HIL simulation process

2.4 Network and software and hardware integration

This proposal validates the network and hardware and software integration by using the dlls as shown in Fig. 8. Once the software is coded, the software outputs must be equal or very close to the values provided by the Simulink® models despite the SM interactions. This point is checked by using the dlls that allow comparing the HIL results when running a test-case with the outputs provided by dlls. The same explanation can be used for vehicles as the data acquisition can be injected into the Simulink® models, and both results can be compared.

Regarding the network, it is tested when using prototype vehicles in real conditions. Not all SMs implemented in the software exchange information with other ECUs. All these aspects are considered in Fig. 4 where the reader can find state F10 which assesses if the SM under validation has an impact on the network. If an SM must be validated and prototype vehicles with all ECUs properly updated are not available (specially at the beginning of the project), HIL simulations are used considering that the frames are simulated by using a model (this situation has also been considered in Fig. 4).

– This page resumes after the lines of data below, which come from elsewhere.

GGA-PBEsol run on monoclinic ordered Ga0.5Al0.5BN2 in Cm, monoclinic (remark: doubtful) finished: conduction-band effective mass = 0.73 mₑ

DFT results

TlLuF4 [P3121]
functional: DFT-HSE06
calculated E_g: 5.63 eV

Li3CrH4O [Cm, No. 8]
functional: DFT-r2SCAN
formation enthalpy: -0.78 eV atom⁻¹

CsGdBeTe3 [Cmcm]
functional: r2SCAN+rVV10
magnetic moment: 0.00 Bohr magnetons per atom

Ca2Co3Ru3B4 [Imm2, No. 44]
functional: DFT-r2SCAN
ρ: 7.01 g/cc
cohesive energy per atom: 5.40 eV atom⁻¹
total density of states (TDOS) at E_F: 0.55 per eV per atom

NaPH2 [Fddd, No. 70]
functional: DFT-r2SCAN
volume per atom: 20.4 Å3/atom

Re5OsC2 [P-6m2]
functional: DFT-r2SCAN
volume per atom: 12.2 Å3/atom

RbHgBi [P4/nmm]
functional: DFT-r2SCAN
ρ: 7.33 g/cc
ΔE vs. competing phases: 29 meV atom⁻¹
cohesive energy per atom: 1.49 eV atom⁻¹
total density of states (TDOS) at E_F: 0.41 per eV per atom

Ba3Ti2O6 [I4/mmm, No. 139]
functional: DFT-r2SCAN
formation enthalpy: -3.09 eV atom⁻¹

TlSr2Ta3O11 [P63/m]
functional: DFT-HSE06
calculated minimum direct energy gap: 4.56 eV
ρ: 8.48 g/cc

MnV2O7 [P21/m, No. 11]
functional: r2SCAN+U
remark: the magnetic order is undecided
magnetic moment: 0.30 Bohr magnetons per atom

K2NaFe3Se4 [C2, No. 5]
functional: DFT-r2SCAN
volume per atom: 23.9 Å3/atom

SmFeN2 [Cmcm]
functional: DFT-r2SCAN
remark: 4f moments left out
magnetic moment: 0.00 Bohr magnetons per atom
DFT results

Within DFT (r2SCAN), SrY2PdO5 (P4/mbm) is found to have a modulus of rigidity (G) of 51.8 GPa, a Young's modulus of 139 GPa, a Poisson ratio (ν) of 0.34, a mass per unit volume of 6.21 g/cm³, a B of 143 GPa and a universal anisotropic index of 1.4.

Computed values

Formula  System  Theory  Remark  Optical permittivity perpendicular to c  Optical permittivity along c
calcium- and hafnium-codoped wurtzite AlN, with 8.33% and 8.33% of cation sites occupied, respectively  film orientation (0001), 0% biaxial strain, Al₄₀Ca₄Hf₄N₄₈ simulation cell, one quasi-random structure  r2SCAN meta-GGA  the same calculation in r2SCAN+rVV10 missed its lab check  4.58  4.80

2.5 Traditional techniques

The following techniques were used in this research.

  1. (a)

    Cause-effect technique

    One of the most used techniques in the automotive sector is the black-box technique (Conrad et al., 2005). The main idea behind this technique is to test software as a black box. In other words, the internal structure of the SM is not considered by the test-engineer who is focused on the software behaviour. That is why this technique is also known as behavioural testing. When designing the test to be run, test engineers design test-cases and decide which means could be used according to their experience (Conrad et al., 2005; Garousi & Mäntylä, 2016; Kasoju et al., 2013). The cause-effect is a black-box technique widely employed in the automotive sector for several reasons (easy to automate, among others). This technique is based on considering a series of conditions linked to inputs of the SM under validation; the test-engineer must check if the software runs as expected. To do this, the test-engineer performs a series of actions by using the means employed for validation (prototype vehicles or the HIL simulation) and, finally, verify the software behaviour. This behaviour is validated and assessed by using the outputs of the SM under validation. The means used to validate this behaviour are chosen by considering the test-engineers’ experience when using this technique.

  2. (b)

    Model-based testing

It is a software testing technique consisting of deriving test-cases from a functional model which describes the functional aspects and requirements of the SM under validation. Due to this model, it is easier to assess the functional coverage as the number of functional states covered when validating an SM is known. When implementing it, all functional states and the transition from one state to another are indicated. In this research, Matelo® software was used to generate the functional model of SMs (Matelo® Software, 2018). This software allows implementing a model easily. Regarding the activation of each transition, the conditions are set. In this study, each transition calls a Simulink® model to check the next state to be activated. Matelo® allows generating test-cases by assigning values to all the variables used in a transition in such a way that it tries to cover all possible transitions and paths. Finally, each state can be a model, as is the case in this research, making the models extremely complex. Figure 9 sums up the aforementioned process. A test-case is generated and by using calls to Simulink® models, Matelo® determines which part of the model will be covered (Fig. 9 in orange). Many test-cases are generated to cover the whole model and to increase functional and code coverage.

Fig. 9
figure 9

Example of NOx activation model based on Matelo®

2.6 Equipment

The following means were used in this research:

  1. 1.

    An engine ECU software and hardware designed by the company subjected to this research.

  2. 2.

    The HIL bench used to conduct this research belongs to the German manufacturer dSpace®, model dSpace® Simulator Full-size (dSpace Supplier, 2019a).

  3. 3.

    Regarding the HIL model which serves as the driver’s interface, the ControlDesk®, version 5.1 from dSpace® manufacturer (dSpace Supplier, 2019b) was employed. By using this software, it is possible to carry out all necessary data exchange between the HIL bench and the engine ECU. All the data frames sent and received by the engine ECU through the vehicle networks can be modelled.

  4. 4.

    Throughout this research, measurements of different software variables stored in the engine ECU memory were made. Software that allows reading memory locations such as version 7.1.9 of INCA® was used (ETAS supplier, 2019). As a result, the necessary data acquisition could be made for each test-case run.

  5. 5.

    Python v. 3.7, Matlab® and Simulink® version 2015.

  6. 6.

    Matelo® software was used for the model-based testing technique.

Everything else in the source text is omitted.